We have been told that the extension reflects new evidence that the economic effects of a lockdown on businesses are longer lasting than the restrictions themselves, and that the March deadline will allow employers time to plan. The hope must be that the increased support which the extended scheme provides will at least postpone redundancies in the short-term; a more positive economic outlook in the New Year combined with the JSS to bridge the gap could even avoid some of these entirely.
Under the extended CJRS, we effectively go back to the version of the scheme which was in place in August 2020 – the government will pay 80% of wages for normal hours not worked, up to £2,500 per month per employee, with employers paying National Insurance contributions and pension contributions in respect of those hours. This will remain the case from 1 November 2020 through to 31 January 2021. The monthly cap of £2,500 is pro-rated for part time staff so if someone usually works 3 out of 5 days a week then the monthly cap on their recoverable furlough pay would be £1,500.

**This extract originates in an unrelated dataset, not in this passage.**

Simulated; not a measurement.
{"formula": "AlPO4", "space_group": "P6_222", "property": "surface energy and band edges", "of": {"face": "(1 0 -1 0)", "termination": "half a plane of AlP, with 2 O at 0.86 Å beneath it as cut"}, "method": {"name": "r²SCAN on a slab, with HSE06 for the band edges that are marked so", "program": "dft", "known_error": "In our tests on ten faces, ionisation energies were on average 0.4 eV off in HSE06 and 0.8 in r²SCAN, and up to 1.1 and 1.7 too low (MgO), and seven faces' affinities 0.3 and 0.4 eV off on average, and up to 0.9 and 1.2; the surface energy is untested."}, "notes": ["The cut parts groups that share a corner in the crystal, and leaves the bridging O on only one of them. Such a face may bond again in a way that wasn't found, and lie much lower.", "The band edges are the crystal's own, and leave out the face's states in the gap.", "The cut leaves half of one plane on each side, and a face that ends in a whole plane can have very different values.", "The cut breaks 3.5 Al–O (1.73 Å) and 3.5 P–O (1.52 Å) bonds per nm², for the two new faces together.", "The slab is bare and stoichiometric. A learned potential (PET-OMat) chose its cut and starting positions, from which r²SCAN relaxed it, with its middle held. A reconstruction may have been missed.", "The remaining notes are on the crystal's structure and ground state.", "A real form can lie above another if it is made at high pressure or temperature. DFT can also misrank two forms, as r²SCAN puts rutile above anatase, and hcp Co above bcc.", "The gap in r²SCAN is typically 20 to 30% too narrow, by our tests."], "caution": "Some of these results are doubtful; see the notes after them.", "values": {"surface_energy_J_per_m2": 1.68, "ionisation_energy_eV": 8.28, "electron_affinity_eV": 2.05, "ionisation_energy_hse06_eV": 9.13, "electron_affinity_hse06_eV": 1.7, "gap_at_face_eV": 1.93, "filled_surface_states_above_valence_top_eV": 1.93, "empty_surface_states_below_conduction_bottom_eV": 2.37, "tensile_surface_stress_averaged_over_directions_N_per_m": 2.2, "outer_atoms_move_out_from_slab_middle_A": {"Al": -1.44, "P": -0.01}}, "structure": {"cell": {"a": 5.122, "c": 11.27}, "sites": [["Al", "3c", 0.5, 0, 0], ["P", "3d", 0.5, 0, 0.5], ["O", "12k", 0.1939, 0.4203, 0.2441]], "relaxed_in": "r²SCAN", "starting_structure": "a measured one from the Crystallography Open Database", "slab": {"atoms": 180, "thickness_A": 22.2, "surface_cell": {"a": 10.24, "b": 12.38, "gamma": 65.6}}}, "ground_state": {"method": "r²SCAN", "program": "dft", "energy_above_hull_meV_per_atom": 14, "magnetic_order": "none"}, "notes_on_the_results": {"notes": ["Relaxing forms new O–O bonds of 1.51 Å.", "It moves Al atoms by up to 2.0 Å, so the values are of a face that has rearranged, and may no longer end as it was cut.", "The face's states suggest that broken P–O bonds are left dangling, and a face that rebonds can have a far lower energy and other band edges.", "The gap is wider than any in our tests, so the band edges may be off by more than in those.", "Another cut of this face, which the learned potential puts about as low or lower, wasn't calculated to the end or failed a check.", "The remaining notes are on the crystal's structure and ground state.", "Its volume ends 5% larger than in the measured structure from which it began, which is beyond the usual error.", "The crystal lies 14 meV per atom above another structure of this formula, a measured one (COD 9010367) in space group P3_121."]}, "run_times": {"this_property": ["The learned potential PET-OMat, first guess at the structure, which DFT may not use (18 atoms): 9 s on 4 vCPUs (AMD EPYC).", "The learned potential PET-OMat, screening and relaxations of candidate slabs, 3 runs (at most 128 atoms): from 12 min to 18 min (both of those: 1 face) on 16 vCPUs, summing to 48 min.", "r²SCAN relaxation in a fixed cell, 8 runs (cell with vacuum): from 51 s (54 atoms, 8 k-points, 7 steps) to 4.3 min (180 atoms, 4 k-points, 12 steps) on 16 vCPUs (AMD EPYC), summing to 16 min.", "r²SCAN single point, 12 runs: from 21 s (108 atoms, 2 k-points, cell with vacuum) to 11 min (180 atoms, 30 k-points, cell with vacuum) on 16 vCPUs (AMD EPYC), summing to 21 min.", "r²SCAN single point, 5 runs: from 24 s (36 atoms, 24 k-points) to 98 s (54 atoms, 3 k-points, cell with vacuum) on 4 vCPUs, summing to 4.2 min.", "r²SCAN single point with band energies, 4 runs (cell with vacuum): from 87 s (90 atoms, 8 k-points, bands at 18 k-points) to 3.1 min (180 atoms, 4 k-points, bands at 14 k-points) on 16 vCPUs (AMD EPYC), summing to 9.4 min.", "r²SCAN single point with band energies (18 atoms, 32 k-points, bands at 1 k-point): 10 s on 4 vCPUs (AMD EPYC).", "HSE06 single point with band energies (18 atoms, 32 k-points, bands at 2 k-points): 20 s on 16 vCPUs (Intel Xeon).", "HSE06 single point, 2 runs (cell with vacuum): 6.7 min (54 atoms, 3 k-points) and 22 min (108 atoms, 2 k-points) on 16 vCPUs (AMD EPYC).", "Together these used 33 vCPU-hours.", "These runs were for 4 cuts of its faces together."]}}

‘Flexible furlough’ continues under the extended CJRS meaning employers will be able to offer furlough on a full-time or part time basis, and this can change from week-to-week (the minimum claim period is 7 consecutive calendar days). One notable difference to the scheme is that neither the employer nor the employee needs to have previously used the CJRS for a claim under the extended CJRS – this will enable employers to furlough employees who were not furloughed the first time around. There is also no longer a maximum number of employees for whom an employer can claim under the scheme.
To be eligible for the extended CJRS, employees must have been on the employer’s PAYE payroll at 23:59 on 30 October 2020. As previously, employers must obtain their employees’ consent to being furloughed and confirm this in writing then keep a written record of the agreement (for at least 5 years) as well as the employee’s worked/furloughed hours (for at least 6 years).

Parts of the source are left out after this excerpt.